Prepare students to create the future they want for themselves.

Allen Smith on the Issues - Student Achievement

Education tailored to fit each child

Helping students reach their fullest potential means providing them an education that meets their diverse needs and fits their individual learning styles. Relying on antiquated, one-size-fits-all models of success does a disservice to students whose creativity, critical thinking, or entrepreneurship could flourish with the right combination of instruction and engagement. I believe the personal plan of progress outlined in the CMS strategic plan for 2018 is a step in the right direction, but we should reposition it as a centerpiece that highlights a child’s achievements and helps guide the decisions they make on their journey as lifetime learners.

Real-world preparation

Upon graduation, most students will take one of four paths: college, trade school, military, or workforce. Ensuring CMS students are able to excel in college is a noble goal, and one that is necessary, but it only serves a portion of our students.
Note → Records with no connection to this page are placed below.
Simulation summary

Compound; System; Theory; Remark; Result
free-standing (011) slab of polar orthorhombic (Pca21) HfO2 with 8 cation layers; c as the polar axis, 3 O removed from each side per 37 Å² cell, 2 F added for every O removed; r²SCAN+rVV10; "not checked against measurements; the k-mesh can miss a band edge"; "ionisation energy (polarization's positive face) 8.29 eV; ionisation energy (polarization's negative face) 9.44 eV; electron affinity (polarization's positive face) 3.74 eV; electron affinity (polarization's negative face) 4.89 eV; theoretical band gap (counting any surface states) 4.5 eV"
free-standing (011) slab of polar orthorhombic (Pca21) ZrO2 with 8 cation layers; polarization along c, 1 Cl⁻ adsorbed on the positive surface and 1 H⁺ on the negative surface per 38 Å² cell; HSE06 on r²SCAN+rVV10 geometries; "this method missed its lab check; sensitive to the arrangement of H; the k-mesh can miss a band edge"; "ionisation energy (from the bulk band edge, polarization's positive face) 9.56 eV; ionisation energy (from the bulk band edge, polarization's negative face) 6.76 eV"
First-principles data

Calculations on Ca4RhZn (No. 15) with r²SCAN yield a stiffness matrix element C44 of 11.3 GPa, a stiffness matrix element C55 of 10.9 GPa, a stiffness matrix element C66 of 5.1 GPa, a stiffness matrix element C15 of 6.3 GPa, a stiffness matrix element C25 of 4.3 GPa and a stiffness matrix element C35 of -5.0 GPa.
With r²SCAN, we obtain for Sr2Ti4O9F2 (C2/m) a stiffness matrix element C11 of 201 GPa, a stiffness matrix element C12 of 104 GPa, a stiffness matrix element C13 of 80.7 GPa, a stiffness matrix element C22 of 296 GPa, a stiffness matrix element C23 of 110 GPa and a stiffness matrix element C33 of 163 GPa.
Calculations on MnNi9Sb2 (P4/mmm) with r²SCAN yield a stiffness matrix element C11 of 279 GPa, a stiffness matrix element C12 of 135 GPa, a stiffness matrix element C13 of 142 GPa, a stiffness matrix element C33 of 250 GPa, a stiffness matrix element C44 of 100 GPa and a stiffness matrix element C66 of 99.9 GPa.
With r²SCAN, we obtain for CaPdAlSi2 (No. 119) a stiffness matrix element C11 of 170 GPa, a stiffness matrix element C12 of 51.3 GPa, a stiffness matrix element C13 of 66.0 GPa, a stiffness matrix element C33 of 219 GPa, a stiffness matrix element C44 of 63.4 GPa and a stiffness matrix element C66 of 37.0 GPa.
Calculations on NiAs-type IrSn with r²SCAN yield a stiffness matrix element C11 of 215 GPa, a stiffness matrix element C12 of 148 GPa, a stiffness matrix element C13 of 132 GPa, a stiffness matrix element C33 of 316 GPa and a stiffness matrix element C44 of 107 GPa.
Calculations on Ba2AlSb2 (No. 72) with r2SCAN+rVV10 yield a stiffness matrix element C11 of 69.4 GPa, a stiffness matrix element C12 of 22.0 GPa, a stiffness matrix element C13 of 16.7 GPa, a stiffness matrix element C22 of 74.7 GPa, a stiffness matrix element C23 of 9.8 GPa and a stiffness matrix element C33 of 70.4 GPa.
Calculations on C6H4BaN2O5 (No. 2) with r2SCAN+rVV10 yield a stiffness matrix element C11 of 39.6 GPa, a stiffness matrix element C12 of 17.9 GPa, a stiffness matrix element C13 of 17.9 GPa, a stiffness matrix element C22 of 34.7 GPa, a stiffness matrix element C23 of 24.4 GPa and a stiffness matrix element C33 of 70.9 GPa.
Calculations on Zr2Si2TeSe (P4mm) with r²SCAN yield a stiffness matrix element C11 of 210 GPa, a stiffness matrix element C12 of 41.5 GPa, a stiffness matrix element C13 of 28.7 GPa, a stiffness matrix element C33 of 32.8 GPa, a stiffness matrix element C44 of 40.0 GPa and a stiffness matrix element C66 of 91.4 GPa.
With r2SCAN+U, we obtain for iron tetrapolyvanadate (No. 14) a stiffness matrix element C46 of 8.2 GPa.
Calculations on Cu2C5NH4SCl (No. 7) with r²SCAN yield a stiffness matrix element C44 of 12.1 GPa, a stiffness matrix element C55 of 9.2 GPa, a stiffness matrix element C66 of 6.3 GPa, a stiffness matrix element C15 of -4.0 GPa, a stiffness matrix element C25 of -6.0 GPa and a stiffness matrix element C35 of -5.2 GPa.
Calculations on Sc2Mn2Sn2C (No. 12) with r²SCAN yield a stiffness matrix element C44 of 60.0 GPa, a stiffness matrix element C55 of 16.8 GPa, a stiffness matrix element C66 of 54.5 GPa, a stiffness matrix element C15 of -3.7 GPa, a stiffness matrix element C25 of 10.5 GPa and a stiffness matrix element C35 of -0.2 GPa.
With r²SCAN, we obtain for Mg2Ni3Al9 (No. 15) a stiffness matrix element C44 of 52.2 GPa, a stiffness matrix element C55 of 62.0 GPa, a stiffness matrix element C66 of 49.8 GPa, a stiffness matrix element C15 of 14.7 GPa, a stiffness matrix element C25 of -11.2 GPa and a stiffness matrix element C35 of 1.9 GPa.
Calculations on calcium triphosphide (No. 2) with r²SCAN yield a stiffness matrix element C44 of 31.1 GPa, a stiffness matrix element C55 of 41.3 GPa, a stiffness matrix element C66 of 40.6 GPa, a stiffness matrix element C14 of 6.6 GPa, a stiffness matrix element C15 of -6.7 GPa and a stiffness matrix element C16 of -6.9 GPa.
With r2SCAN+rVV10, we obtain for SnP2Se6 (No. 146) a stiffness matrix element C15 of 2.6 GPa.
With r2SCAN+rVV10, we obtain for BaBiAs (P21/m) a stiffness matrix element C11 of 64.3 GPa, a stiffness matrix element C12 of 32.5 GPa, a stiffness matrix element C13 of 28.6 GPa, a stiffness matrix element C22 of 66.9 GPa, a stiffness matrix element C23 of 5.1 GPa and a stiffness matrix element C33 of 59.8 GPa.
Calculations on Sc4Pt2AgGa (No. 166) with r²SCAN yield a stiffness matrix element C11 of 182 GPa, a stiffness matrix element C12 of 92.1 GPa, a stiffness matrix element C13 of 82.5 GPa, a stiffness matrix element C33 of 188 GPa, a stiffness matrix element C44 of 39.8 GPa and a stiffness matrix element C14 of -12.1 GPa.
Calculations on Bi2Sb2S3 (No. 166) with r2SCAN+rVV10 yield a stiffness matrix element C11 of 94.4 GPa, a stiffness matrix element C12 of 30.1 GPa, a stiffness matrix element C13 of 25.6 GPa, a stiffness matrix element C33 of 29.0 GPa, a stiffness matrix element C44 of 23.0 GPa and a stiffness matrix element C14 of 13.5 GPa.
With r2SCAN+rVV10, we obtain for C14H9Cu2N5S2 (No. 2) a stiffness matrix element C45 of 0.8 GPa, a stiffness matrix element C46 of -1.8 GPa and a stiffness matrix element C56 of -5.3 GPa.
Calculations on ReAl12 (Im-3) with r²SCAN yield a stiffness matrix element C11 of 211 GPa, a stiffness matrix element C12 of 52.7 GPa and a stiffness matrix element C44 of 90.6 GPa.
With r²SCAN, we obtain for La2Ir2Al (No. 15) a stiffness matrix element C11 of 142 GPa, a stiffness matrix element C12 of 87.0 GPa, a stiffness matrix element C13 of 84.7 GPa, a stiffness matrix element C22 of 133 GPa, a stiffness matrix element C23 of 90.8 GPa and a stiffness matrix element C33 of 146 GPa.
Calculations on Ni5Zn3 (Cmmm) with r²SCAN yield a stiffness matrix element C44 of 97.1 GPa, a stiffness matrix element C55 of 124 GPa and a stiffness matrix element C66 of 122 GPa.
With r²SCAN, we obtain for Pb2RhF7 (No. 14) a stiffness matrix element C44 of 25.1 GPa, a stiffness matrix element C55 of 32.6 GPa, a stiffness matrix element C66 of 19.3 GPa, a stiffness matrix element C15 of 4.1 GPa, a stiffness matrix element C25 of -0.8 GPa and a stiffness matrix element C35 of -3.5 GPa.
With r²SCAN, we obtain for SrRhPdGa2 (P4/nmm) a stiffness matrix element C11 of 128 GPa, a stiffness matrix element C12 of 66.7 GPa, a stiffness matrix element C13 of 93.1 GPa, a stiffness matrix element C33 of 126 GPa, a stiffness matrix element C44 of 31.6 GPa and a stiffness matrix element C66 of 6.2 GPa.
Calculations on ScGaAl (No. 62) with r²SCAN yield a stiffness matrix element C11 of 161 GPa, a stiffness matrix element C12 of 68.0 GPa, a stiffness matrix element C13 of 38.9 GPa, a stiffness matrix element C22 of 147 GPa, a stiffness matrix element C23 of 70.1 GPa and a stiffness matrix element C33 of 164 GPa.
With r2SCAN+U, we obtain for Cr(SO4)F (P-1) a stiffness matrix element C44 of 54.5 GPa, a stiffness matrix element C55 of 63.5 GPa, a stiffness matrix element C66 of 20.9 GPa, a stiffness matrix element C14 of 5.5 GPa, a stiffness matrix element C15 of -22.7 GPa and a stiffness matrix element C16 of -26.4 GPa.
Calculations on Y2Sc3 (I4/mmm) with r²SCAN yield a stiffness matrix element C11 of 87.9 GPa, a stiffness matrix element C12 of 10.7 GPa, a stiffness matrix element C13 of 38.4 GPa, a stiffness matrix element C33 of 65.4 GPa, a stiffness matrix element C44 of 37.4 GPa and a stiffness matrix element C66 of 29.8 GPa.
Calculations on SrRh2P4 (No. 139) with r²SCAN yield a stiffness matrix element C11 of 211 GPa, a stiffness matrix element C12 of 87.0 GPa, a stiffness matrix element C13 of 72.3 GPa, a stiffness matrix element C33 of 239 GPa, a stiffness matrix element C44 of 50.1 GPa and a stiffness matrix element C66 of 39.3 GPa.
Calculations on NbNi2Te2Se (No. 11) with r2SCAN+rVV10 yield a stiffness matrix element C44 of 37.0 GPa, a stiffness matrix element C55 of 24.4 GPa, a stiffness matrix element C66 of 15.8 GPa, a stiffness matrix element C15 of 7.8 GPa, a stiffness matrix element C25 of 6.6 GPa and a stiffness matrix element C35 of 27.5 GPa.
With r²SCAN, we obtain for Sr2AgRuO6 (No. 146) a stiffness matrix element C11 of 167 GPa, a stiffness matrix element C12 of 105 GPa, a stiffness matrix element C13 of 64.5 GPa, a stiffness matrix element C33 of 134 GPa, a stiffness matrix element C44 of 26.6 GPa and a stiffness matrix element C14 of 4.7 GPa.
Calculations on ErPdTl (No. 189) with r²SCAN yield a stiffness matrix element C11 of 147 GPa, a stiffness matrix element C12 of 83.2 GPa, a stiffness matrix element C13 of 77.1 GPa, a stiffness matrix element C33 of 111 GPa and a stiffness matrix element C44 of 36.3 GPa.
With r²SCAN, we obtain for Sc2WB6 (No. 191) a stiffness matrix element C11 of 614 GPa, a stiffness matrix element C12 of 48.4 GPa, a stiffness matrix element C13 of 119 GPa, a stiffness matrix element C33 of 422 GPa and a stiffness matrix element C44 of 249 GPa.
With r²SCAN, we obtain for CsNO3 (P31) a stiffness matrix element C11 of 34.6 GPa, a stiffness matrix element C12 of 13.4 GPa, a stiffness matrix element C13 of 14.2 GPa, a stiffness matrix element C33 of 33.6 GPa, a stiffness matrix element C44 of 11.2 GPa and a stiffness matrix element C14 of -0.3 GPa.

I believe in refocusing our efforts to prepare all students with a practical set of skills that will help them make sound financial choices and informed decisions when choosing their path after high school. If we teach students how to learn, collaborate, and work hard, they will succeed anywhere.

Growth before benchmarks

Balancing the benefits of individualized education with our commitment to statewide and national standards of proficiency is a formidable task. Students experience successes and challenges at different intervals, but skills and knowledge are the tools students accumulate and rely on to surmount bigger challenges and taste even bigger successes. I believe we need to put a greater emphasis on intellectual growth rather than the benchmarks we use as indicators of performance. By encouraging an atmosphere of inquiry and growth, we create an emotionally safe environment where students will welcome mistakes and seek out the skills and knowledge necessary to solve problems as they encounter them — instead of just learning them for a standardized test.